It’s weird timing, but today NASA revealed the astronauts who will make history by becoming the first to launch into space in a commercial vessel. Astronauts Robert Behnken, Sunita Williams, Eric Boe, and Douglas Hurley will train to fly on SpaceX and Boeing spacecraft. Three of them will be selected to pilot the first test flights in 2017.
What would normally be exciting news comes on the heels of a disastrous unmanned SpaceX cargo resupply mission to the space station, which saw SpaceX’s Falcon 9 rocket break apart in mid-air shortly after launch. SpaceX still hasn’t released its full analysis of what went wrong, but the failure underlines the inherent danger of these missions.
NASA has stated that the malfunction will not delay the 2017 timeline for launching manned missions to the International Space Station, and that the lessons SpaceX engineers learn from this failure could make crewed launches safer. For better or worse, things certainly seem to be moving forward.
Of course, Behnken, Williams, Boe and Hurley could just as well travel into space in a Boeing spacecraft. Although SpaceX has been shuttling cargo to the ISS for some time now, NASA placed its first human spaceflight order with Boeing.
The four astronauts will work closely with SpaceX and Boeing to develop their spacecraft. NASA spokesperson Kyle Herring told Popular Science that after both companies have finished their unmanned testing, each will launch a 2-person test flight to rendezvous with the International Space Station, dock, and prove that the spacecraft works as planned. Later it will undock, de-orbit, and (hopefully) splashdown or land safely. Boeing has reserved one spot on its test flight for a company member, so that means three of these four astronauts will be test pilots for the first commercial crewed spaceflights.

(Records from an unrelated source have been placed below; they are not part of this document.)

According to r2SCAN+rVV10, P6/mmm VB2(10-12) on F-43m CdSe(110) (remark: this method failed a lab check: work of separation) has a work of separation of 2.14 J/m^2.
According to r2SCAN+rVV10, CuGaS2 (110) covered by PrAlO3 (10-14), coincidence cell 2 has a work of separation of 0.740 J/m^2, a minimum interfacial distance of 1.94 Å and an interfacial dipole energy of -1.07 eV.
According to r2SCAN+rVV10, In (101) covered by Ta2AlC (0001) has a work of separation of 3.12 J/m^2, a minimum interfacial distance of 2.92 Å and a contact potential difference of 1.27 eV.
At the r2SCAN+rVV10 level, Cu2O (110) covered by PtP2 (110) shows a work of separation of 1.72 J/m^2, a minimum interfacial distance of 2.18 Å and an interfacial dipole energy of 0.592 eV.
According to r2SCAN+rVV10, Na3P (10-11) covered by K2S3 (100) has a work of separation of 0.556 J/m^2, a minimum interfacial distance of 2.24 Å and an interfacial dipole energy of 1.39 eV.
According to r2SCAN+rVV10, rhombohedral LaAlO3 (01-12) covered by PbTe (100) has a work of separation of 0.813 J/m^2, a minimum interfacial distance of 2.20 Å and an interfacial dipole energy of 1.51 eV.
According to r2SCAN+rVV10, rhombohedral Al2O3 (11-23) covered by Al (111), coincidence cell 2 (remark: this method failed a lab check: work of separation) has a work of separation of 1.41 J/m^2.
At the r2SCAN+rVV10 level, YB2 (11-20) covered by Na (100), coincidence cell 3 shows a work of separation of 1.05 J/m^2, a minimum interfacial distance of 2.59 Å and a contact potential difference of -0.328 eV.
According to r2SCAN+rVV10, Sb2Te3 (0001) covered by Ag (111) (remark: this method failed a lab check: work of separation) has a work of separation of 0.810 J/m^2.
According to r2SCAN+rVV10, LaCu2 (10-11) covered by Nb (110) has a work of separation of 2.91 J/m^2, a minimum interfacial distance of 2.55 Å and a contact potential difference of 1.54 eV.
According to r2SCAN+rVV10, MnPt (110) covered by TaIrTe4 (001) has a work of separation of 1.27 J/m^2, a minimum interfacial distance of 2.57 Å and a contact potential difference of -0.295 eV.
According to r2SCAN+rVV10, HfO2 (010) (Pbca) covered by K2Se (110) has a work of separation of 0.856 J/m^2, a minimum interfacial distance of 2.45 Å and an interfacial dipole energy of -2.32 eV.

The benefits of using private spacecraft to send astronauts into low Earth orbit are three-fold. First, we can launch astronauts from American soil instead of relying on the Russians. Second, private spaceflight will be cheaper: compared to a $76 million ticket on the Soyuz, SpaceX and Boeing think they can lower the price to $58 million per seat. And thirdly, delegating ISS transportation to private companies will supposedly free up NASA to focus on cooler things–like getting us to Mars.